Data Ingestion is the first step in any analytical undertaking. It’s a process where data from one or many sources are gathered and imported into one place. Data can be imported in real-time (like POS data) or in batches (like billing systems).

Why it matters for marketers:

The process of data ingestion consolidates all of the relevant information from across your data sources into a single, centralized storage system. Through this process, you can begin to convert disparate data created in your CRM, POS, and other source systems into a unified format that is ready for real-time or batch analysis.

Real-world examples:

Marketing teams pull data from a wide variety of resources including Salesforce, Marketo, Facebook, Twitter, Google, Stripe, Zendesk, Shopify, Mailchimp, mobile devices, and more.

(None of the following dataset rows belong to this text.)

S 5.132 6.866 -1.404
S 8.533 6.888 -1.355
S 6.824 9.812 -1.431
Ti 3.371 -0.04 -0.072
Ti 6.816 0.01 -0.13
Ti 10.275 -0.034 -0.106
Ti 1.648 2.888 -0.024
Ti 4.914 2.875 -0.036
Ti 8.647 2.878 -0.011
Ti 11.925 2.903 -0.013
Ti 3.439 5.905 -0.046
Ti 5.089 8.837 -0.037
Ti 8.468 8.854 0.015
Ti 6.815 11.772 -0.049
Ti 6.852 5.946 0.072
S 6.801 2.006 1.215
S 5.097 4.861 1.325
S 3.376 1.926 1.378
S 10.256 1.898 1.372
S 8.508 4.86 1.373
S 6.796 7.877 1.408

One interstitial S atom (S33Ti16, charge +1, atomic moments summing to 0.7 μB), relaxed in HSE06:
49
Lattice="6.8204 -3.9377 -6.3035 0 7.8755 -6.3035 6.8204 3.9377 6.3035" pbc="T T T"
S 8.593 3.007 -7.802
S 10.313 5.9 -7.826
S 6.814 5.983 -7.782
S 3.421 5.96 -7.703
S 6.756 0.075 -7.592
S 5.068 2.951 -7.63
Ti 7.001 2.156 -6.425
Ti 5.112 4.99 -6.368
Ti 8.567 5.041 -6.448
Ti 8.455 -0.934 -6.26
Ti 0.071 7.844 -6.312
Ti 3.555 1.929 -6.028
S 10.26 3.99 -4.977
S 6.953 4.103 -5.019
S 8.54 6.895 -4.993
S 11.923 6.884 -4.977
S 6.8 -1.986 -4.919
S 8.508 1.075 -4.932
S 3.444 4.051 -4.855
S 1.692 6.901 -4.895
S 5.142 6.922 -4.924
S 5.437 1.964 -4.384
S 4.54 0.215 -4.349
S 8.492 1.015 -1.475
S 11.946 0.952 -1.476
S 1.707 1.039 -1.371
S 3.415 3.957 -1.37
S 6.82 3.976 -1.4
S 5.161 6.89 -1.422
S 6.881 9.864 -1.424
S 5.068 1.045 -1.347
S 10.277 4.029 -1.314
S 8.631 6.868 -1.301
Ti 6.815 0.048 -0.055
Ti 10.226 -0.029 -0.104
Ti 11.858 2.789 -0.114
Ti 8.441 2.953 -0.076
Ti 5.059 3.001 0.044
Ti 3.515 5.945 -0.015
Ti 6.902 5.958 0.018
Ti 8.53 8.843 -0.031
Ti 5.116 8.878 -0.042
Ti 3.42 0.037 0.053
S 10.174 1.818 1.304
S 3.403 2.001 1.429
S 6.845 1.969 1.379
S 8.473 4.869 1.435
S 5.101 4.961 1.411
S 6.853 7.897 1.389

One interstitial S atom (S33Ti16), relaxed in HSE06:
49
Lattice="6.8204 -3.9377 -6.3035 0 7.8755 -6.3035 6.8204 3.9377 6.3035" pbc="T T T"
S 8.58 3.009 -7.776
S 10.292 5.912 -7.825
S 6.813 5.966 -7.777
S 3.424 5.954 -7.725
S 6.753 0.075 -7.57
S 5.068 2.925 -7.585
Ti 6.973 2.138 -6.37
Ti 5.098 4.977 -6.374
Ti 8.583 5.022 -6.413
Ti 8.478 -0.928 -6.263
Ti 0.079 7.832 -6.33
Ti 3.572 1.898 -5.875
S 10.265 3.987 -4.986
S 6.93 4.111 -5.001
S 8.532 6.903 -4.991
S 11.932 6.885 -4.983
S 6.835 -1.99 -4.922
S 8.593 1.046 -4.936
S 3.398 4.106 -4.855
S 1.695 6.915 -4.916
S 5.138 6.929 -4.944
S 4.462 0.22 -4.358
S 5.518 1.926 -4.384
S 8.499 1.029 -1.474
S 11.928 0.978 -1.45
S 5.153 6.905 -1.453
S 1.713 1.04 -1.391
S 5.077 1.043 -1.366
S 3.417 3.954 -1.401
S 6.831 3.962 -1.425
S 6.862 9.878 -1.445
S 8.656 6.863 -1.301
S 10.29 4.055 -1.247
Ti 6.81 0.032 -0.077
Ti 10.222 -0.012 -0.107
Ti 8.457 2.97 -0.06
Ti 3.493 5.938 -0.054
Ti 6.893 5.964 -0.052
Ti 5.128 8.893 -0.065
Ti 3.415 0.038 0.02
Ti 11.89 2.797 -0.034
Ti 5.077 3.007 0.027
Ti 8.548 8.823 -0.04
S 10.146 1.806 1.331
S 3.421 1.994 1.408
S 6.832 1.967 1.363
S 8.382 4.887 1.444
S 5.109 4.961 1.377
S 6.836 7.894 1.354

One Ti vacancy (S32Ti15, charge -4), relaxed in r2SCAN+rVV10:
47
Lattice="6.8204 -3.9377 -6.3035 0 7.8755 -6.3035 6.8204 3.9377 6.3035" pbc="T T T"
S 6.819 0.001 -7.726
S 5.127 2.958 -7.693
S 8.524 2.956 -7.695
S 3.413 5.907 -7.712
S 6.82 5.899 -7.692
S 10.229 5.908 -7.713
Ti 6.803 1.94 -6.255
Ti 10.212 1.964 -6.309
Ti 5.09 4.932 -6.273
Ti 8.57 4.929 -6.276
Ti 1.638 5.056 -6.285
Ti 10.366 7.873 -6.305
S 6.823 -1.908 -4.9
S 5.114 0.974 -4.922
S 8.535 0.974 -4.92
S 3.414 3.925 -4.911
S 6.819 3.926 -4.899
S 10.223 3.922 -4.913
S 1.766 6.87 -4.879
S 5.124 6.89 -4.912
S 8.522 6.888 -4.913
S 11.881 6.869 -4.879
S 1.765 1.006 -1.435
S 5.123 0.987 -1.402
S 8.522 0.988 -1.399
S 11.879 1.006 -1.435
S 6.82 3.949 -1.417
S 3.415 3.952 -1.405
S 10.224 3.953 -1.401
S 5.115 6.902 -1.392
S 8.535 6.902 -1.394
S 6.824 9.784 -1.412
Ti 6.806 5.935 -0.062
Ti 3.28 0.001 -0.007
Ti 6.822 -0.001 -0.006
Ti 1.629 2.824 -0.027
Ti 12.019 2.82 -0.025
Ti 5.088 2.949 -0.041
Ti 8.563 2.946 -0.037
Ti 10.213 5.909 -0.006
Ti 5.203 8.992 0.009
S 3.414 1.97 1.392
S 6.821 1.977 1.377
S 10.23 1.969 1.398
S 5.127 4.919 1.379
S 8.523 4.92 1.382
S 6.818 7.876 1.409

One Ti vacancy (S32Ti15, charge -2), relaxed in r2SCAN+rVV10:
47
Lattice="6.8204 -3.9377 -6.3035 0 7.8755 -6.3035 6.8204 3.9377 6.3035" pbc="T T T"
S 3.53 5.921 -7.796
S 5.111 2.918 -7.7
S 8.491 2.943 -7.745
S 6.856 5.911 -7.698
S 10.222 5.929 -7.736
S 6.918 -0.091 -7.614
Ti 11.917 5.021 -6.362
Ti 6.889 1.943 -6.269
Ti 5.019 4.88 -6.311
Ti 8.472 4.911 -6.304
Ti 3.508 1.928 -6.248
Ti 8.39 -1.011 -5.991
S 1.495 7.259 -5.473
S 3.363 4 -4.951
S 6.846 3.92 -4.899
S 10.265 3.914 -4.948
S 5.139 6.841 -4.864
S 11.872 6.815 -4.925
S 8.515 6.866 -4.894
S 5.104 1.019 -4.849
S 8.53 1.056 -4.841
S 6.773 -1.807 -4.682
S 6.773 9.681 -1.629
S 8.529 6.819 -1.467
S 5.103 6.857 -1.459
S 5.14 1.035 -1.444
S 8.515 1.01 -1.415
S 11.872 1.06 -1.387
S 3.364 3.876 -1.359
S 6.846 3.956 -1.409
S 10.266 3.962 -1.36
S 1.496 0.617 -0.838
Ti 8.39 8.889 -0.32
Ti 3.507 5.95 -0.058
Ti 3.656 0.001 -0.003
Ti 6.943 0.001 -0.002
Ti 10.358 -0.001 -0.003
Ti 5.019 2.997 0.001
Ti 8.473 2.964 -0.005
Ti 6.888 5.933 -0.039
Ti 11.919 2.855 0.05
S 6.918 7.969 1.302
S 10.223 1.947 1.426
S 6.856 1.965 1.389
S 8.491 4.933 1.437
S 5.11 4.957 1.392
S 3.528 1.955 1.486

O 8.179 3.803 0.643
O 2.331 4.502 0.619
In 8.263 9.026 0.628
O 11.692 8.367 0.705
O 9.383 0.787 0.84
O 8.908 6.868 0.758
O 7.439 11.087 0.8
Zn 5.546 11.408 0.811
Zn 11.301 1.007 0.877
O 2.822 7.731 0.946
O 2.267 10.782 1.014
O 2.224 1.62 1.139
O 5.111 2.796 1.133
O 5.709 6.035 1.132
Zn 9.993 3.648 1.233
O 11.135 5.501 1.331
Zn 4.249 4.563 1.399
In 0.469 4.508 1.584
O 5.112 9.625 1.697
Zn 6.865 3.135 1.993
In 0.541 11.4 2.12
Zn 3.86 1.686 2.202
Zn 12.332 7.886 2.389
In 8.284 12.241 2.357
O 4.735 12.401 2.449
O 12.19 0.752 2.671
O 8.409 8.899 2.701
In 9.503 6.19 2.75
O 0.963 6.379 2.832
Zn 2.751 7.249 2.83
In 3.513 10.637 2.779
O 7.428 1.531 3.106
O 9.675 4.031 3.115
O 3.705 5.548 3.09
Zn 6.538 9.41 3.109
Zn 5.71 6.065 3.161
O 12.334 9.727 3.227
O 9.892 11.428 3.288
Zn 1.244 1.721 3.367
O 0.615 3.681 3.468
O 6.249 4.25 3.475
O 1.983 11.8 3.63
O 10.875 7.446 3.748
O 3.062 2.39 3.847
In 10.161 9.476 3.788
O 2.9 8.905 3.9
O 6.87 11.239 3.893
Zn 5.859 0.528 3.958
O 5.693 7.842 3.968
Zn 10.982 0.235 4.118
Zn 8.72 2.607 4.101
Zn 11.3 3.608 4.19
In 2.609 4.391 4.413
O 8.383 6.281 4.449
Zn 0.096 6.04 4.533
Zn 1.117 9.276 4.708
O 10.473 1.982 4.825
Zn 7.015 7.293 5.294
Zn 4.31 8.472 5.291
In 5.947 3.684 5.429
Zn 1.307 12.088 5.442
O 5.367 1.539 5.525
O 11.005 5.048 5.542
O 1.05 1.599 5.57
O 0.441 7.683 5.657
Zn 7.157 10.783 5.704
O 7.963 3.113 5.829
O 11.715 12.075 5.797
O 1.318 5.106 5.89
Zn 11.009 7.52 5.912
O 10.279 9.424 5.911
In 3.137 1.827 6
O 3.924 3.864 6.074
In 8.852 5.134 6.147
O 3.78 6.914 6.282
O 7.154 8.969 6.277
O 1.149 10.326 6.341
O 6.642 5.596 6.359
O 3.26 12.295 6.481
In 11.615 1.518 6.606
O 4.609 9.887 6.624
Zn 8.032 1.419 6.859
Zn 11.678 10.503 6.884
Zn 5.159 12.478 6.899
In 1.842 6.872 7.034
O 7.116 12.16 7.017
Zn 12.214 4.768 7.065
Zn 8.869 8.753 7.123
O 9.645 6.96 7.151
Zn 5.202 6.279 7.434
In 2.831 10.437 7.544
O 9.829 1.261 7.651
O 11.941 3.131 7.95
Zn 3.367 4.167 7.957
Zn 5.983 9.41 7.962
O 2.675 2.346 8.147
O 8.958 4.629 8.231
O 12.3 6.359 8.34
O 2.095 8.526 8.447
O 5.087 0.864 8.714
O 7.515 2.04 8.716
Zn 9.395 2.873 8.721
O 5.289 4.511 8.664
O 2.556 5.695 8.72
Zn 5.715 2.653 8.845
O 5.415 7.651 8.84
O 11.577 10.082 8.766
O 8.185 9.061 8.883
O 12.213 0.469 9.081
In 10.06 6.268 9.128
In 0.88 2.229 9.195
Zn 7.253 4.905 9.208
O 5.921 10.674 9.445
O 2.732 11.393 9.393
In 6.99 12.467 9.368
Zn 10.333 0.626 9.471
In 0.217 8.377 9.54
Zn 3.408 0.957 9.594
In 3.457 7.456 9.756
Zn 0.783 5.409 9.852
In 9.766 9.871 9.876
Zn 7.019 7.959 10.001
O 8.985 11.869 10
O 8.129 6.342 10.251
O 10.72 7.951 10.306
In 0.788 11.675 10.327
Zn 4.337 10.782 10.498
O 9.896 2.35 10.556
O 0.837 3.649 10.696
Zn 4.755 4.473 10.727
O 11.037 5.291 10.752
O 1.853 0.964 10.862
O 4 2.7 10.879
O 1.328 7.027 10.852
O 6.713 4.099 10.952
O 0.648 9.78 11.106
Zn 11.36 3.449 11.219
O 3.793 9.038 11.199
O 4.169 6.192 11.312
O 7.025 0.967 11.371
Zn 8.089 2.608 11.475
Zn 5.282 1.646 11.94
O 6.771 8.133 11.938
Zn 8.606 12.135 11.948
O 4.446 12.211 11.924
Zn 2.261 2.78 11.971
O 9.637 10.102 11.971
Zn 2.372 6.215 12.25
In 10.82 6.808 12.165
In 7.385 5.701 12.251
Zn 2.112 9.212 12.283
Zn 11.546 10.077 12.395

A periodic cell (HIn24O84Zn48, charge +1), relaxed in r2SCAN:
157
Lattice="12.4829 0 0 0 12.4829 0 0 0 12.4829" pbc="T T T"
Zn 2.58 0.043 0.016
In 4.846 7.908 0.268
O 12.182 11.925 0.268
In 8.281 9.066 0.514
O 8.128 3.826 0.643
O 2.278 4.54 0.634
O 8.909 6.956 0.562
O 11.589 3.02 0.706
O 7.423 11.06 0.787
Zn 5.523 11.401 0.768
O 9.384 0.708 0.917
O 2.802 7.751 0.906
O 11.416 8.45 0.868
Zn 11.277 1.073 0.963
O 2.317 10.814 1.03
O 2.182 1.593 1.068
O 5.061 2.787 1.13
O 5.686 6.029 1.072
Zn 9.924 3.879 1.248
Zn 4.198 4.551 1.381
O 11.027 5.586 1.451
In 0.419 4.58 1.618
O 5.114 9.606 1.667
Zn 6.83 3.092 1.99
In 0.637 11.525 2.146
Zn 3.764 1.68 2.184
Zn 12.357 8.021 2.434
In 8.23 12.189 2.369
O 4.709 12.419 2.388
In 9.467 6.808 2.583
O 8.522 8.868 2.654
O 12.183 0.819 2.767
O 0.92 6.465 2.809
Zn 2.738 7.264 2.788
In 3.556 10.635 2.788
Zn 6.556 9.364 3.047
O 7.37 1.483 3.113
O 3.681 5.57 3.072
Zn 5.701 6.025 3.099
O 9.51 3.819 3.21
O 12.357 9.858 3.272
O 6.19 4.214 3.445
Zn 1.157 1.826 3.543
O 0.549 3.792 3.524
H 8.95 4.576 3.52
O 9.631 11.534 3.7
O 2.053 11.799 3.681
O 3.016 2.429 3.85
O 6.762 11.179 3.83
Zn 5.781 0.501 3.926
O 10.896 7.605 3.853
O 5.755 7.788 3.921
O 2.934 8.89 3.891
In 10.254 9.628 3.918
Zn 11.025 0.223 4.19
Zn 8.71 2.269 4.236
O 8.425 6.067 4.207
Zn 11.254 3.595 4.261
In 2.656 4.431 4.457
Zn 0.127 6.025 4.531
Zn 1.165 9.282 4.717
O 10.508 1.965 4.924
Zn 7.157 7.245 5.162
Zn 4.36 8.401 5.247
In 5.962 3.648 5.397
O 5.342 1.528 5.5
O 11.005 5.071 5.542
Zn 1.369 12.077 5.481
O 1.065 1.614 5.624
Zn 7.211 10.794 5.626
O 0.487 7.671 5.659
O 7.96 3.084 5.843
O 11.805 12.054 5.842
O 1.335 5.101 5.933
In 3.152 1.838 6.029
Zn 11.066 7.521 5.969
O 10.386 9.442 6.035
O 3.957 3.877 6.099
In 8.875 5.107 6.14
O 7.26 8.944 6.137
O 6.71 5.603 6.255
O 3.776 6.904 6.319
O 1.215 10.283 6.375
O 3.282 12.289 6.493
O 4.674 9.831 6.566
In 11.649 1.469 6.712
Zn 8.028 1.393 6.903
Zn 5.183 12.479 6.887
Zn 11.779 10.503 6.961
O 7.118 12.134 6.977
Zn 12.207 4.755 7.073
In 1.831 6.867 7.079
O 9.627 6.935 7.118
Zn 8.903 8.755 7.113
Zn 5.276 6.254 7.348
In 2.927 10.383 7.509
O 9.814 1.272 7.676
Zn 6.09 9.434 7.877
O 11.939 3.146 7.993
Zn 3.338 4.204 7.976
O 2.671 2.374 8.158
O 8.929 4.614 8.221
O 12.275 6.344 8.373
O 2.091 8.475 8.546
O 5.271 4.532 8.634
O 5.077 0.871 8.706
O 7.492 2.038 8.735
O 5.509 7.653 8.739
Zn 5.693 2.666 8.828
Zn 9.38 2.877 8.757
O 2.509 5.712 8.818
O 8.198 9.126 8.84
O 11.717 10.169 8.88
O 12.196 0.486 8.961
In 9.995 6.259 9.142
In 0.884 2.223 9.227
Zn 7.216 4.9 9.184
O 2.758 11.328 9.336
O 5.919 10.667 9.388
In 6.97 12.474 9.395
Zn 10.333 0.637 9.486
Zn 3.4 0.942 9.588
In 0.22 8.32 9.635
In 3.63 7.467 9.659
Zn 0.729 5.356 9.867
In 9.795 9.914 9.852
Zn 7.044 8.025 9.975
O 8.969 11.889 9.981
In 0.772 11.555 10.091
O 8.046 6.361 10.185
O 10.677 7.972 10.258
Zn 4.353 10.763 10.465
O 9.865 2.31 10.588
O 0.771 3.616 10.747
Zn 4.713 4.461 10.732
O 1.796 0.86 10.774
O 10.792 5.226 10.808
O 3.941 2.695 10.886
O 6.671 4.093 10.932
O 0.739 6.836 11.194
O 3.789 9.012 11.15
O 0.648 9.774 11.18
Zn 11.301 3.43 11.268
O 4.068 6.191 11.273
O 7.006 0.962 11.401
Zn 8.05 2.617 11.478
Zn 5.244 1.643 11.946
O 6.726 8.196 11.885
O 9.655 10.191 11.927
O 4.431 12.196 11.867
Zn 2.222 2.808 11.996
Zn 8.634 12.151 11.951
In 11.035 6.823 12.117
In 7.386 5.708 12.196
Zn 2.286 6.257 12.205
Zn 2.167 9.289 12.299
Zn 11.544 10.141 12.474

A periodic cell (HIn24O84Zn48, charge +1), relaxed in HSE06:
157
Lattice="12.4829 0 0 0 12.4829 0 0 0 12.4829" pbc="T T T"
In 4.848 7.913 0.252
O 12.164 11.909 0.34
In 8.278 9.067 0.514
O 8.123 3.828 0.645
O 2.249 4.553 0.636
O 8.893 6.954 0.573
O 11.581 3.033 0.715
O 11.43 8.441 0.839
O 7.426 11.059 0.807
Zn 5.519 11.398 0.786
O 9.379 0.707 0.919
O 2.818 7.763 0.893
Zn 11.275 1.074 0.993
O 2.196 1.595 1.025
O 2.302 10.817 1.035
O 5.048 2.782 1.141
O 5.683 6.032 1.051
Zn 9.919 3.896 1.263
Zn 4.179 4.542 1.386
O 11.023 5.601 1.451
In 0.403 4.587 1.626
O 5.104 9.6 1.67
Zn 6.817 3.09 1.997
Zn 3.736 1.662 2.186
In 0.632 11.526 2.173
Zn 12.334 8.018 2.425
In 8.243 12.19 2.37
O 4.692 12.406 2.405
In 9.455 6.822 2.583
O 8.526 8.87 2.641
O 12.194 0.824 2.793
O 0.916 6.472 2.794
Zn 2.732 7.261 2.767
In 3.54 10.622 2.772
Zn 6.556 9.371 3.041
O 7.384 1.476 3.112
O 3.675 5.566 3.074
Zn 5.696 6.026 3.079
O 9.498 3.839 3.22
O 12.352 9.851 3.274
O 0.52 3.825 3.534
O 6.19 4.218 3.457
H 8.957 4.603 3.539
Zn 1.119 1.868 3.591
O 9.654 11.524 3.67
O 2.05 11.759 3.69
O 10.882 7.614 3.837
O 6.782 11.18 3.832
Zn 5.796 0.492 3.919
O 2.993 2.444 3.852
O 5.768 7.783 3.919
O 2.935 8.883 3.877
In 10.262 9.628 3.913
Zn 11.021 0.226 4.204
Zn 8.701 2.296 4.241
O 8.444 6.074 4.215
Zn 11.226 3.61 4.278
In 2.683 4.437 4.471
Zn 0.162 6.013 4.527
Zn 1.167 9.271 4.713
O 10.501 1.966 4.934
Zn 7.159 7.245 5.164
Zn 4.35 8.378 5.232
In 5.967 3.649 5.398
O 5.338 1.538 5.484
Zn 1.368 12.078 5.482
O 1.071 1.606 5.64
O 10.998 5.088 5.553
Zn 7.213 10.793 5.63
173
Lattice="10.5 0 0 0 10.5 0 0 0 30" pbc="T T F"
O 4.05 3.231 5.065
O 6.595 4.036 5.138
O 1.349 4.02 5.317
O 7.47 6.649 5.328
O 6.12 1.372 5.475
O 3.249 5.728 5.548
O 5.039 7.69 5.483
Si 5.555 2.891 5.65
O 9.084 4.483 5.736
O 6.96 9.418 5.685
Si 2.902 4.169 5.798
Si 7.578 5.099 5.902
Si 6.583 7.89 5.964
O 8.576 0.774 6.156
Si 0.034 3.964 6.302
Si 3.808 7.034 6.312
Si 7.029 0.372 6.411
O 2.605 8.134 6.422
O 0.008 2.388 6.69
O 0.534 10.145 6.654
Si 9.966 0.881 6.966
O 5.448 2.96 7.256
Si 1.488 8.949 7.308
O 2.979 3.756 7.389
O 6.995 5.216 7.437
O 0.316 5.029 7.493
O 6.71 7.757 7.589
O 4.504 6.445 7.686
O 0.514 7.755 7.863
O 6.599 0.377 8.035
Si 4.164 3.02 8.213
Si 6.077 6.374 8.156
O 2.411 9.719 8.393
O 9.461 0.794 8.496
Si 0.559 6.25 8.504
O 3.743 1.508 8.621
Si 6.614 9.56 8.968
Si 2.614 0.562 9.322
O 1.992 6.155 9.282
O 7.974 9.028 9.516
O 1.182 1.224 9.636
O 4.691 3.719 9.564
O 9.947 6.148 9.619
O 6.15 6.361 9.738
O 5.3 9.362 9.763
Si 10.116 0.975 9.974
O 9.426 2.294 10.546
O 3.207 8.177 10.511
O 3.246 0.179 10.744
O 6.799 2.476 10.663
O 8.281 4.704 10.702
Si 2.61 6.694 10.694
O 9.807 10.132 10.87
Si 5.378 3.24 10.991
Si 4.136 9.382 10.981
O 3.914 5.865 11.109
Si 9.292 5.943 11.065
Si 8.618 9.032 11.058
Si 8.201 3.132 11.174
Si 5.51 6.029 11.239
O 8.952 7.501 11.427
O 5.904 4.571 11.766
O 4.351 2.41 11.854
O 1.516 6.738 11.863
O 1.458 3.152 12.042
O 7.434 9.48 12.033
O 6.115 7.161 12.183
O 9.976 5.367 12.418
O 4.857 9.364 12.394
O 8.379 3.035 12.789
Si 6.26 8.658 12.856
Mo 2.835 2.816 13.014
O 1.586 9.106 13.436
Mo 1.663 7.434 13.665
Mo 9.287 4.316 13.798
O 2.485 1.463 13.935
O 3.197 4.246 14.007
O 3.24 7.002 14.259
O 6.636 8.614 14.372
O 5.489 1.248 14.632
O 8.107 5.157 14.617
O 0.397 6.917 14.799
O 10.449 3.686 14.898
O 9.541 0.482 15.331
Lu 4.024 5.408 15.698
O 5.358 3.772 15.813
O 5.783 6.615 15.833
Si 6.689 7.919 15.883
Mo 5.507 2.032 16.142
O 3.185 8.943 16.173
O 8.243 7.909 16.377
O 0.537 9.128 16.641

It’s incredibly time consuming to manually combine these data sources but by using tools to automate some of these processes you can get data into the hands of your team faster.

This empowers marketers to answer more sophisticated questions about customer behavior, such as:

  • Why are customers leaving a specific product in their online shopping carts?
  • What is the probability that we’ll lose a customer early in the customer journey?
  • Which messaging pillar is resonating most with customers in the middle of the sales funnel who live in Germany?

The Data Supply Chain: Data Ingestion

Image 1: In this image, three source systems with varying formats and content are ingested into a central location in the data warehouse.


ETL and ELT are both data integration methods that make it possible to take data from various sources and move it into a singular storage space like a data warehouse. The difference is in when the transformation of data takes place.

Real-world examples:

As your business scales, ELT tools are better equipped to handle the volume and variety of marketing data onhand. However, a robust data plan will make use of both ELT and ETL tools.

For example, a member of your team wants to know which marketing channels are the most effective at converting customers with the highest average order value. The data you need to answer that question is likely spread across multiple structured data sources (referral traffic from Google Analytics, transaction history from your POS or e-commerce system, and customer data from your CRM).

Through your ETL process, you can extract relevant data from the above sources, transform it (e.g. updating customer contact info across files for uniformity and accuracy), and load the clean data into one final location. This enables your team to run your query in a streamlined way with limited upfront effort.

In comparison, your social media marketing team wants to see if email click-through rates or social media interactions lead to more purchases. The ELT process allows them to extract and load all of the raw data in real-time from the relevant source systems and run ad-hoc analytics reports, making adjustments to campaigns on the fly.

Extract, Transform, Load (ETL)

This method of data movement first copies data from the original database into the target system and then converts the data into a singular format. Lastly, the transformed data is uploaded into a data warehouse for analytics.

When you should use ETL:

ETL processes are preferable for moving small amounts of structured data with no rush on when that data is available for use. A robust ETL process would clean and integrate carefully selected data sources to provide a single source of truth that delivers faster analytics and makes understanding and using the data extremely simple.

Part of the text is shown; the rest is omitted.